It is the season of wine. People who don’t drink wine, drink wine. People who do drink wine step up the quality of wine they drink. Wine sellers love December.
Often sellers discount so you can buy wondrous wine at awesome prices. Sellers do this to reduce inventory, but—whatever their reason—you can purchase superb wines without nuking your retirement portfolio or your child’s college fund. Go. Now. Buy.
I recently visited with Cyril Brun, cellar master for Charles Heidsieck Champagne, one of the world’s most prestigious and respected houses, and bluntly asked: “Why should someone send $65 or more than $100 on one of your offerings when they can get sparklings from $16 to $30 from New Mexico or Spain or Italy, not to mention Cook’s California Champagne for $6?”

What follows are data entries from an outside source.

{"formula": "GeSb2S2Te2", "sg": "Pmm2", "xc": "PBEsol", "mean atomic volume [A^3/atom]": 27.8}
{"formula": "Ti2Cu3Ni", "sg": "Cmmm", "xc": "BEEF-vdW", "mean atomic volume [A^3/atom]": 13.5}
{"formula": "Ta₃NbO₁₀", "sg": "Cm", "case": "at 4 GPa", "xc": "PET-OMat-S (machine-learned potential)", "mean atomic volume [A^3/atom]": 14.0}
{"formula": "Cs2WCl4I2", "sg": "I4/mmm", "xc": "PET-MAD-S 1.6 (machine-learned potential)", "mean atomic volume [A^3/atom]": 34.2}
{"formula": "SnGe₄Se₅", "sg": "C2/m", "case": "-0.5% uniaxial strain along [100]", "xc": "PBEsol", "mean atomic volume [A^3/atom]": 22.4}
{"formula": "SrLaPt₂P₂", "sg": "P-3m1", "case": "+2% biaxial strain in the (0001) plane", "xc": "MS-PBEl", "mean atomic volume [A^3/atom]": 22.2}
{"formula": "C₁₈H₁₄O₂Se₂", "sg": "P-1", "case": "at 1 GPa", "xc": "rVV10", "mean atomic volume [A^3/atom]": 10.0}
{"formula": "Zr3TiO8", "sg": "I-42m", "case": "+0.8% biaxial strain in the (001) plane", "xc": "PET-MAD-S 1.6 (machine-learned potential)", "mean atomic volume [A^3/atom]": 11.2}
First-principles data

## KInSe2 (C2/c), (101) surface, against: water
HSE06, as a correction to r2SCAN+rVV10 results
remark: a learned potential puts a cut that couldn't be used 0.11 J/m² lower
HSE06-calculated ionization energy (IE): 5.54 eV
E_vac − EC (HSE06): 3.00 eV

Within DFT-r2SCAN, Al2ZnLa2 (#12) is found to have a n(La 5d) per atom summed over filled states of 2.3, a La 5d-band center vs. E_F (occupied states) of -1.60 eV, a n(La 4f) per atom summed over filled states of 0.1, a La 4f-band center vs. E_F (occupied states) of -1.02 eV, a n(Zn 3d) per atom summed over filled states of 9.9 and a Zn 3d-band center vs. E_F (occupied states) of -7.16 eV. Au2AgSr6N (#14) was studied in DFT-r2SCAN, where its n(Ag 4d) per atom summed over filled states equals 9.9, its Ag 4d-band center vs. E_F (occupied states) equals -5.13 eV, its n(Au 5d) per atom summed over filled states equals 9.9, its Au 5d-band center vs. E_F (occupied states) equals -4.55 eV, its n(N 2p) per atom summed over filled states equals 4.9 and its N 2p-band center vs. E_F (occupied states) equals -2.05 eV. Within DFT-r2SCAN, RaSO4 (Pnma) is found to have a n(S 3p) per atom summed over filled states of 1.2, an occupied S 3p band center relative to the valence band maximum of -5.62 eV, a n(O 2p) per atom summed over filled states of 5.0 and an occupied O 2p band center relative to the valence band maximum of -2.44 eV. Au3CuY4 (#25) was studied in DFT-r2SCAN, where its n(Y 4d) per atom summed over filled states equals 2.1, its Y 4d-band center vs. E_F (occupied states) equals -2.23 eV, its n(Cu 3d) per atom summed over filled states equals 9.7, its Cu 3d-band center vs. E_F (occupied states) equals -3.17 eV, its n(Au 5d) per atom summed over filled states equals 9.5 and its Au 5d-band center vs. E_F (occupied states) equals -5.27 eV. Fr4Sb2S5 (#8) was studied in r2SCAN+rVV10, where its n(Sb 5s) per atom summed over filled states equals 1.7, its occupied Sb 5s band center relative to the valence band maximum equals -8.42 eV, its n(Sb 5p) per atom summed over filled states equals 2.7, its n(S 3p) per atom summed over filled states equals 4.9 and its occupied S 3p band center relative to the valence band maximum equals -1.38 eV. Within DFT-r2SCAN, SnNi5Si (#123) is found to have a n(Si 3p) per atom summed over filled states of 3.2 and a Si 3p-band center vs. E_F (occupied states) of -4.27 eV. Within DFT-r2SCAN, HfTe3O8 (#206) is found to have a n(Hf 5d) per atom summed over filled states of 1.7, an occupied Hf 5d band center relative to the valence band maximum of -3.38 eV, a n(Te 5s) per atom summed over filled states of 1.4, an occupied Te 5s band center relative to the valence band maximum of -7.77 eV, a n(Te 5p) per atom summed over filled states of 1.9 and an occupied Te 5p band center relative to the valence band maximum of -3.90 eV. Within DFT-r2SCAN, Ga2Rh3Y (#191) is found to have a n(Ga 4p) per atom summed over filled states of 2.1 and a Ga 4p-band center vs. E_F (occupied states) of -3.38 eV. Within r2SCAN+U, Pu2HgLiO8 (#65) is found to have a n(Hg 5d) per atom summed over filled states of 9.7, an occupied Hg 5d band center relative to the valence band maximum of -5.43 eV, a n(Pu 6d) per atom summed over filled states of 1.5, an occupied Pu 6d band center relative to the valence band maximum of -3.72 eV, a n(Pu 5f) per atom summed over filled states of 4.8 and an occupied Pu 5f band center relative to the valence band maximum of -2.16 eV. Within DFT-r2SCAN, MgPb2Cs3F9 (#164) is found to have a n(Cs 5p) per atom summed over filled states of 5.9, an occupied Cs 5p band center relative to the valence band maximum of -6.49 eV, a n(Pb 6s) per atom summed over filled states of 1.9, an occupied Pb 6s band center relative to the valence band maximum of -4.81 eV, a n(Pb 6p) per atom summed over filled states of 0.7 and an occupied Pb 6p band center relative to the valence band maximum of -3.94 eV. Within DFT-r2SCAN, ZnH4C4O4 (C2/c) is found to have a n(Zn 3d) per atom summed over filled states of 9.9, an occupied Zn 3d band center relative to the valence band maximum of -3.77 eV, a n(H 1s) per atom summed over filled states of 0.7, an occupied H 1s band center relative to the valence band maximum of -4.18 eV, a n(C 2p) per atom summed over filled states of 2.5 and an occupied C 2p band center relative to the valence band maximum of -4.51 eV. Within DFT-r2SCAN, RuInSr2O6 (#12) is found to have a n(In 5s) per atom summed over filled states of 0.5, an occupied In 5s band center relative to the valence band maximum of -6.26 eV, a n(In 5p) per atom summed over filled states of 0.7, an occupied In 5p band center relative to the valence band maximum of -4.13 eV, a n(Ru 4d) per atom summed over filled states of 5.5 and an occupied Ru 4d band center relative to the valence band maximum of -4.18 eV. Within r2SCAN+rVV10, CsCuHfTeSe2 (P21/m) is found to have a n(Cs 5p) per atom summed over filled states of 6.0, an occupied Cs 5p band center relative to the valence band maximum of -9.27 eV, a n(Cu 3d) per atom summed over filled states of 9.8, an occupied Cu 3d band center relative to the valence band maximum of -2.31 eV, a n(Hf 5d) per atom summed over filled states of 2.7 and a n(Te 5s) per atom summed over filled states of 1.8. Within DFT-r2SCAN, GaRh5Mg2Si2 (#127) is found to have a n(Rh 4d) per atom summed over filled states of 8.6, a Rh 4d-band center vs. E_F (occupied states) of -2.98 eV, a n(Ga 4s) per atom summed over filled states of 1.2, a Ga 4s-band center vs. E_F (occupied states) of -7.41 eV, a n(Ga 4p) per atom summed over filled states of 2.2 and a Ga 4p-band center vs. E_F (occupied states) of -3.72 eV. Ag2NiLa6 (#14) was studied in DFT-r2SCAN, where its n(Ag 4d) per atom summed over filled states equals 9.7 and its Ag 4d-band center vs. E_F (occupied states) equals -5.27 eV. In4Mg2Ba3 (#12) was studied in DFT-r2SCAN, where its n(Ba 5p) per atom summed over filled states equals 6.0, its Ba 5p-band center vs. E_F (occupied states) equals -13.90 eV, its n(In 5s) per atom summed over filled states equals 1.5, its In 5s-band center vs. E_F (occupied states) equals -5.19 eV, its n(In 5p) per atom summed over filled states equals 3.0 and its In 5p-band center vs. E_F (occupied states) equals -1.29 eV. CuPt3Sc4 (#166) was studied in DFT-r2SCAN, where its n(Sc 3d) per atom summed over filled states equals 1.8, its Sc 3d-band center vs. E_F (occupied states) equals -2.83 eV, its n(Pt 5d) per atom summed over filled states equals 9.0, its Pt 5d-band center vs. E_F (occupied states) equals -3.94 eV, its n(Cu 3d) per atom summed over filled states equals 9.7 and its Cu 3d-band center vs. E_F (occupied states) equals -3.25 eV. Ra2Yb(BO3)2 (C2/m) was studied in DFT-r2SCAN, where its n(O 2p) per atom summed over filled states equals 5.0 and its O 2p-band center vs. E_F (occupied states) equals -6.87 eV. ZnCoO5P (#2) was studied in r2SCAN+U, where its n(O 2p) per atom summed over filled states equals 5.1 and its occupied O 2p band center relative to the valence band maximum equals -3.34 eV. Within DFT-r2SCAN, SrPoO3 (#14) is found to have a n(Po 6p) per atom summed over filled states of 1.9, an occupied Po 6p band center relative to the valence band maximum of -3.74 eV, a n(O 2p) per atom summed over filled states of 5.1 and an occupied O 2p band center relative to the valence band maximum of -1.87 eV. Within DFT-r2SCAN, GaZn2RhCa (#44) is found to have a n(Rh 4d) per atom summed over filled states of 8.7, a Rh 4d-band center vs. E_F (occupied states) of -2.27 eV, a n(Zn 3d) per atom summed over filled states of 10, a Zn 3d-band center vs. E_F (occupied states) of -7.53 eV, a n(Ga 4s) per atom summed over filled states of 1.5 and a Ga 4s-band center vs. E_F (occupied states) of -6.69 eV. Fe2BaAs2 (#139) was studied in DFT-r2SCAN, where its n(As 4p) per atom summed over filled states equals 4.4 and its As 4p-band center vs. E_F (occupied states) equals -3.26 eV. C6H18N8O6S2 (#2) was studied in r2SCAN+rVV10, where its n(N 2p) per atom summed over filled states equals 3.8, its occupied N 2p band center relative to the valence band maximum equals -5.63 eV, its n(S 3p) per atom summed over filled states equals 4.4 and its occupied S 3p band center relative to the valence band maximum equals -1.02 eV. Within r2SCAN+U, FeOF (#14) is found to have a n(Fe 3d) per atom summed over filled states of 5.6, an occupied Fe 3d band center relative to the valence band maximum of -5.38 eV, a n(O 2p) per atom summed over filled states of 5.1, an occupied O 2p band center relative to the valence band maximum of -2.36 eV, a n(F 2p) per atom summed over filled states of 5.7 and an occupied F 2p band center relative to the valence band maximum of -4.18 eV.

Brun drilled the answer: “When you learn to drive, you do not drive a Maserati, you learn on a wrecker until you figure out what you are doing. It is the same way with wine. Start cheap, then move up.”
Wine palates develop with experience. You do not go from Big Red soda one day to Charles Heidsieck the next. Charles Heidsieck bottles are world-class, matured in chalk caves for years, hand-crafted, sublime, florid with multiple layers of wondrous flavor explorations, but—I am striving not to be a snob here—if your idea of “champagne” is Cook’s, do not use a Benjamin to step up this week. The longest journey begins with one step. New Mexico’s Gruet makes good stuff that will help you increase your appreciation of bubbly’s glories. Italian Prosecco, Spanish cavas, lesser Champagne houses also help you learn. Eventually, you get to Charles Heidsieck. You will be glad you made the journey.
• Bruno Colin Chassagne Montrachet Vieilles Vignes 2010. Delicious, extraordinarily well priced Burgundy premier cru (pinot noir). $49
• Charles Heidsieck Champagnes. Entry level for this world class bubbly is $46, next level is $65-85, it moves past $100 after that. Worth it at every level.
• Orin Swift Mercury Head Napa Cabernet Sauvignon 2012. Red fruit, plum, black cherry, spice; refined nose, elegant balance and acidity. $104
Last round: You don’t really buy fine wine. You rent it for the evening.